With the discrete questions, the answer has always got to come from your own head. If you miss a lot of discretes, then you’re missing some information. Whereas when you’re missing passages, maybe your problem is the data interpretation. Your content is actually fine but the application of it gets a bit messy.“Discrete questions are a good indicator of how competent students are with content.”Click To Tweet
A student who has access to Blueprint’s full-length exams has access to data analytics. So you could actually see whether you missed 60% of your passage-based questions and you got 90% of your discrete questions.
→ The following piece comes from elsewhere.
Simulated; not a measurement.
{"formula": "Bi6SeO12", "space_group": "R-3", "property": "point defect", "of": {"defect": "Mg on Bi's site"}, "method": {"name": "HSE06 supercell at one k-point, with the atoms held where r²SCAN left them after a search in PBEsol, and corrected for its size", "program": "VASP 6.6.1, with our DFT code for the band gap and the permittivities, and pydefect 0.10.1 for the correction", "known_error": "Only two deep acceptors' levels were checked, which were 0.06 and 0.13 eV deeper than measured."}, "notes": ["Charges from +1 to −1 were calculated, in a supercell of 76 atoms whose images lie 10.4 Å apart. There, at one mean-value k-point, away from Γ, VASP relaxed nine defect structures with PBEsol, and then, with r²SCAN, the best at each charge that the defect held. A relaxation stops, often at its first step in the second functional, once it is predicted to gain under 4 meV more in the first or 8 meV in the second, and that gain is counted. One that runs out of steps may have up to 50 meV left. The size correction (after Kumagai and Oba) uses a static permittivity of 25 to 46 by axis.", "This Mg has no valence electron left to give once the defect's charge is −1, so at +1 the further holes are on the host's atoms. Only the nearest neighbours are listed, so longer bonds may be left out.", "In such a compound of Bi, HSE06's gap may be too wide as well as too narrow, and the levels' depths err with it.", "The remaining notes are on the crystal's structure and ground state.", "With spin–orbit coupling a gap in r²SCAN is usually too narrow, so it needn't be nearer the real one than the gap without."], "caution": "Some of these results are doubtful; see the notes after them.", "values": {"host_band_gap_eV": 3.03, "stable_charges": null, "transition_levels": [{"charges": "+1/-1", "above_valence_band_eV": null, "below_conduction_band_eV": null}]}, "structure": {"cell": {"a": 10.412, "c": 9.186}, "sites": [["Bi", "18f", 0.0471, 0.2372, 0.6597], ["Se", "3a", 0, 0, 0], ["O", "18f", 0.0363, 0.161, 0.8894], ["O", "18f", 0.0399, 0.203, 0.3922]], "relaxed_in": "r²SCAN", "starting_structure": "a calculated one from the Alexandria database"}, "ground_state": {"method": "r²SCAN", "program": "our DFT code", "energy_above_hull_meV_per_atom": 103, "magnetic_order": "none"}, "notes_on_the_results": {"notes": ["VASP then ran HSE06 on two of the defect's structures and on the perfect cell, with the atoms held. Those are the states that were stable in r²SCAN or might become so, and the hybrid hasn't tested any other charge. The valence-band top is the perfect cell's highest level, moved by r²SCAN's step from its k-point to the true top, and the gap of 3.0 eV is HSE06's by our DFT code. These values leave out spin–orbit coupling, which narrows the ground state's gap by 0.13 eV.", "As the Fermi level rises through the gap, the defect's charge seems to go from +1 to −1. (+1/−1) isn't settled: at a charge of 0, the search for a trapped hole found only one that has at most a quarter of its orbital on any one atom, and whose depth this method can't give. Such a carrier can still be a small polaron that one atom shares with its neighbours. By r²SCAN or r²SCAN+rVV10, with the self-interaction taken out, most that we examined had over two thirds of their orbital on seven atoms. Whatever that state's energy, the charges +1 and −1 cross 0.85 eV above the valence-band top and 2.18 eV below the conduction-band bottom, so the acceptor level is at least that deep. The charge of +1 may not be stable at all, since the state at a charge of 0 may lie lower.", "Counting from the valence-band top, the study from r²SCAN's energies, in the same gap, has (+1/−1) unsettled at 0.90 eV.", "At a charge of −1, it has 5 O at 2.00 to 2.29 Å, where Bi had 4 O at 2.17 to 2.48 Å, and lies 0.5 Å off the site. At a charge of +1, it has 5 O at 2.00 to 2.25 Å, where Bi had 4 O at 2.17 to 2.48 Å, and lies 0.6 Å off the site, and 2 O atoms have moved 0.8 to 0.9 Å off their sites.", "The remaining notes are on the crystal's structure and ground state.", "Without spin–orbit coupling, a wide gap in r²SCAN of an oxide of Bi is typically within about 10% of the measured edge of absorption."]}, "run_times": {"this_property": ["Our DFT code, r²SCAN single point, 2 runs (19 atoms): 24 s (54 k-points) and 31 s (144 k-points) on 4 vCPUs.", "Our DFT code, HSE06 single point with band energies (19 atoms, 54 k-points, bands at 2 k-points): 99 s on 16 vCPUs (AMD EPYC).", "Our DFT code, r²SCAN single point with band energies (19 atoms, 80 k-points, bands at 4 k-points): 16 s on 4 vCPUs (Intel Xeon 6975P-C).", "Our DFT code, r²SCAN DFPT Γ-point phonons, permittivity and Born charges with their ground state (19 atoms, 4×4×4 k-mesh, further k-points of its own for the field's response): 3.6 min on 4 vCPUs (Intel Xeon 6975P-C).", "pydefect, finite-size charge corrections, 19 runs: 2 to 5 s each on 4 vCPUs, summing to 63 s.", "Its runs, timed or not, include those on the perfect crystal, and the semilocal search for the defect's structures."]}}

You will also find information on which areas you need to work on.
[05:33] Question 44
A ray of white light moves through the air and strikes the surface of water in a breaker. The index of refraction of the water is 1.33 and the angle of incidence is 30o. All of the following are true EXCEPT:
- the angle of reflection is 30o.
- the angle of refraction is 30o.
III. total internal reflection will result, depending on the critical angle.
(A) I only
(B) I and III only
(C) II and III only
(D) I, II, and III
Reflection is light bouncing off of a surface. Refraction is what happens when light enters or exits a material. The trick with that is that light bends as it changes substances because it actually changes speed.
The speed of light is 3 x 108 meters per second. That’s the speed of light that goes in a vacuum and that’s also the speed limit of the universe.
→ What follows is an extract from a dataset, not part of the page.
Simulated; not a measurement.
{"formula": "Y2Fe3Rh2B4", "space_group": "Fmmm", "property": "orbital make-up of the electronic states", "method": {"name": "r²SCAN, with Löwdin's projections of the states", "program": "our DFT code", "known_error": "In our tests on 61 crystals, our DFT code and VASP agreed within 0.05 eV on a centre and 1 point on a share nine times in ten, but another choice of orbitals often changes a share by 10 to 60% of itself, and typically moves a centre by 0.1 eV, or by 0.3 for an early metal's d and 0.7 for a metal's p."}, "notes": ["Our DFT code projects the states on free atoms' orbitals, made orthogonal by Löwdin's method, and our own script averages over energy, so counts and shares are approximate.", "A shell's centre is the mean energy of the middle 80% of its filled states, over all its element's atoms, and its marks are the means around their 10% and 90% points. Its count includes its share of the bonds, so a formally empty shell has one too.", "Energies are from the Fermi level, and states are counted down to −12 eV, or −17 for Y 4d and B 2p. A shell may have gaps between its marks, so its centre is a mean and needn't be a level. Weight in a distant band can pull a mark far out, and the centre too.", "Densities of states are of both spins, and are converged to about 5%, except beside narrow peaks and in dips. Those at the Fermi level are averaged over about 0.1 eV, so beside a steep edge they take in its tail.", "The rest of the states lies in shells that aren't named, such as most elements' outer s, or in no orbital, as between the atoms. Most metals' empty p shells aren't projected on, so their neighbours' counts and shares take in part of that weight.", "The d shell of Y is wide enough to take in part of the neighbours' states, so its weight in the filled states and at the Fermi level can be too high.", "The remaining notes are on the crystal's structure and ground state.", "r²SCAN puts the magnetic metals Cr, Fe and Co too low in energy beside many of their compounds, so one that has been made can seem unstable, most of all where that element is among its competing phases.", "r²SCAN can give a metal moments that are too large, or that the real one lacks, and can choose the wrong order."], "values": {"filled_shells": {"Y 4d": {"electrons_per_atom": 2.0, "centre_eV": -3.09, "lower_mark_eV": -7.4, "upper_mark_eV": -0.6}, "Fe 3d": {"electrons_per_atom": 6.8, "centre_eV": -2.21, "lower_mark_eV": -4.6, "upper_mark_eV": -0.6}, "Rh 4d": {"electrons_per_atom": 8.2, "centre_eV": -3.29, "lower_mark_eV": -6.0, "upper_mark_eV": -1.1}, "B 2p": {"electrons_per_atom": 2.6, "centre_eV": -3.52, "lower_mark_eV": -5.9, "upper_mark_eV": -1.2}}, "states_at_the_fermi_level_per_eV_per_atom": 0.15, "mean_states_per_eV_per_atom_in_ranges_from_the_fermi_level": {"−1.5 to 0 eV": 0.8, "−0.3 to 0 eV": 0.34, "0 to 0.3 eV": 0.17, "0 to 1.5 eV": 0.49}, "shares_at_the_fermi_level_percent": {"Fe 3d": 55, "Y 4d": 18, "B 2p": 11, "Rh 4d": 8, "the rest": 8}, "states_at_the_fermi_level_per_eV_per_atom_of_its_element": {"Y 4d": 0.15, "Fe 3d": 0.3, "Rh 4d": 0.067, "B 2p": 0.047}}, "structure": {"cell": {"a": 5.312, "b": 9.163, "c": 11.084}, "sites": [["Y", "8i", 0, 0, 0.3531], ["Fe", "4a", 0, 0, 0], ["Fe", "8f", 0.25, 0.25, 0.25], ["Rh", "8e", 0.25, 0.25, 0], ["B", "16m", 0, 0.1576, 0.1405]], "relaxed_in": "r²SCAN", "starting_structure": "a calculated one from the Open Quantum Materials Database"}, "ground_state": {"method": "r²SCAN", "program": "our DFT code", "energy_above_hull_meV_per_atom": 95, "magnetic_order": "antiferromagnetic"}, "notes_on_the_results": {"notes": ["Within 1.5 eV of the Fermi level the density of states, per eV and atom and averaged over about 0.1 eV, is highest (1.17) at −0.90 eV. Within 1.5 eV of the Fermi level it is lowest (0.13) at +0.05 eV."]}, "run_times": {"this_property": ["Our DFT code, r²SCAN single point with density of states (22 atoms, 256 k-points, 1,176-point k-mesh for the density of states, spin-polarised): 1.9 min on 16 vCPUs (AMD EPYC)."]}}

Light can go slower, and that’s what leads to this bending or refraction stuff. This is why when you have a straw in your ice water It looks like the straw is bent. The straw isn’t bent, the light is bending. So bending is refraction and mirror stuff is reflection.
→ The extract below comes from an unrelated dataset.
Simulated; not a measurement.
{"formula": "Li4SnSe4", "space_group": "Pnma", "property": "refractive index and optical absorption", "method": {"name": "r²SCAN by independent particles, moved to HSE06's gap, without excitons, local fields, phonons or spin–orbit coupling", "program": "dft", "known_error": "In our tests on 54 crystals with direct gaps over 1.2 eV, it missed the refractive index measured below the gap by 3% on average, while Abbe numbers were about a quarter too high, and absorption near the edge was often only half the measured."}, "notes": ["The onsets share the error of HSE06's gap. In our tests on 150 semiconductors to which it gave 1 to 4 eV, HSE06 missed the measured gap by 0.3 eV on average, and was up to about 1 eV too narrow in ionic ones.", "The remaining notes are on the crystal's structure and ground state.", "The gap in r²SCAN is typically 20 to 30% too narrow, by our tests."], "caution": "Some of these results are doubtful; see the notes after them.", "values": {"refractive_index_at_long_wavelengths": 2.24, "electronic_permittivity": 5.04, "refractive_index_at_589_nm": 2.4, "refractive_index_at_589_nm_by_polarisation": {"along a": 2.31, "along b": 2.41, "along c": 2.48}, "birefringence_at_long_wavelengths": 0.112, "birefringence_at_589_nm": 0.167, "abbe_number": null, "onset_of_direct_absorption_at_1_per_μm_eV": 2.73, "onset_above_band_gap_eV": 0.11, "onset_of_direct_absorption_at_10_per_μm_eV": 2.89, "direct_absorption_at_589_nm_per_μm": 0, "efficiency_of_an_ideal_solar_cell_0.5_μm_thick_by_direct_absorption_percent": 8.1}, "structure": {"cell": {"a": 14.972, "b": 8.291, "c": 6.67}, "sites": [["Li", "4a", 0, 0, 0], ["Li", "4c", 0.0879, 0.25, 0.3782], ["Li", "8d", 0.1767, 0.5043, 0.8218], ["Sn", "4c", 0.4081, 0.25, 0.857], ["Se", "4c", 0.0692, 0.25, 0.7697], ["Se", "4c", 0.4174, 0.25, 0.2357], ["Se", "8d", 0.1607, 0.0027, 0.2141]], "relaxed_in": "r²SCAN", "starting_structure": "a measured one from the Crystallography Open Database"}, "ground_state": {"method": "r²SCAN", "program": "dft", "energy_above_hull_meV_per_atom": 0, "magnetic_order": "none"}, "notes_on_the_results": {"notes": ["Every transition is moved up by 0.48 eV, which makes the least direct gap 2.69 eV, as in HSE06. The band gap in HSE06 is 2.62 eV, and without phonons nothing is absorbed between the two.", "The transition across r²SCAN's least direct gap, at Γ, is allowed: its Kane energy 2|p|²/m is 1.90 eV, as a mean over polarisations (0.00 along a, 0.00 along b and 5.7 along c). That is summed over the 2 transitions within about 0.03 eV of the lowest. Another strong transition lies only 0.08 eV higher, and isn't counted.", "Some polarisation reaches 1 per μm at 2.69 eV, and at 2.88 eV all of them do, a spread of 0.19 eV. By axis, it is first reached at 2.88 eV along a, 2.76 eV along b and 2.69 eV along c.", "Up to 10 eV, the mean ε₂, smoothed by 0.1 eV, has peaks of 1.6 at 3.0 eV, 3.7 at 3.9 eV, 8.9 at 6.0 eV and 7.5 at 7.9 eV.", "The mean index rises by 0.1778 from 656 to 486 nm, for an Abbe number of 7.9, which doesn't count, since the crystal absorbs at or near those wavelengths.", "Sunlight (AM1.5G) offers 4.8 mA/cm² above the band gap of 2.62 eV, of which a film 500 nm thick on a mirror, with no reflection at its front, absorbs 3.8 by direct transitions. With only the radiative loss of a perfect absorber with that gap, a film's efficiency would be 8.1%.", "Spin–orbit coupling, which is left out, narrows the least direct gap by 0.11 eV, and may move the onsets by as much.", "The remaining notes are on the crystal's structure and ground state.", "Learned potentials relaxed some other structures of this formula and put them higher, and DFT didn't calculate them, so one may still be lower."]}, "run_times": {"this_property": ["HSE06 single point with band energies (36 atoms, 8 k-points, bands at 5 k-points): 36 s on 32 vCPUs (AMD EPYC).", "r²SCAN single point with independent-particle optics (36 atoms, 24 k-points, 12-point k-mesh for the optics, 333 bands, k·p interpolation between the k-points): 2.1 min on 4 vCPUs (AMD EPYC).", "r²SCAN single point with independent-particle optics (36 atoms, 24 k-points, 1 k-point for the optics, 60 empty bands): 26 s on 16 vCPUs (AMD EPYC).", "Together these used 35 vCPU-minutes."]}}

You would assume that the angle of incidence and the reflection should be the same because it’s going to be a mirror. The refraction shouldn’t be the same because it’s going to bend and it’s going to be different. So just based on that, II is not going to be true. So A and B both has II in them. Remember, the question is asking “all of the following are true EXCEPT.” So with that said, I is true and II is not true. So A, B, and D are all true because they have I. So we’re all left with C which doesn’t have I in it.
We didn’t even have to look into III because we knew one was true. That means we don’t even have to look at II either knowing that I is true.
Correct Answer: C
[10:45] The Concept Behind Total Internal Reflection
When light comes out of the water, it’s going to bend and be a bigger angle, which is fine most of the time. But there’s some angle where the light comes in. When it leaves, it leaves at 90 degrees.
If light is trying to exit at a bigger angle than that, it can’t leave at an angle bigger than 90 degrees. You can’t get refraction in that case so it’s called total internal reflection. That’s the principle behind fiber optic cables, which is how we’re speaking through the internet right now.
[11:35] Question 45
Which of the following correctly describes the orbital hybridization of XeF4 and NH3, respectively?
(A) sp3d2, sp3
(B) sp3, sp3
(C) sp3, sp2
(D) sp3d2, sp2
The tricky thing with the orbital hybridization is you have to look at not just how many things that central atom is bound to, like the Xenon is bound to 4 Fluorines, but also how many electron pairs we have. XeF4 is connected to 4 Fluorines. But it’s also got two lone pairs of electrons. That means that Xenon is going to have an electron orbital, another electron orbital, and then four Fluorines coming off of it. That’s going to be connected to six things total.
Therefore, when we make our hybrid orbitals, we’re going to have to include six different orbitals out of that. So just off of that, we know an sp3 is only going to get us four orbitals.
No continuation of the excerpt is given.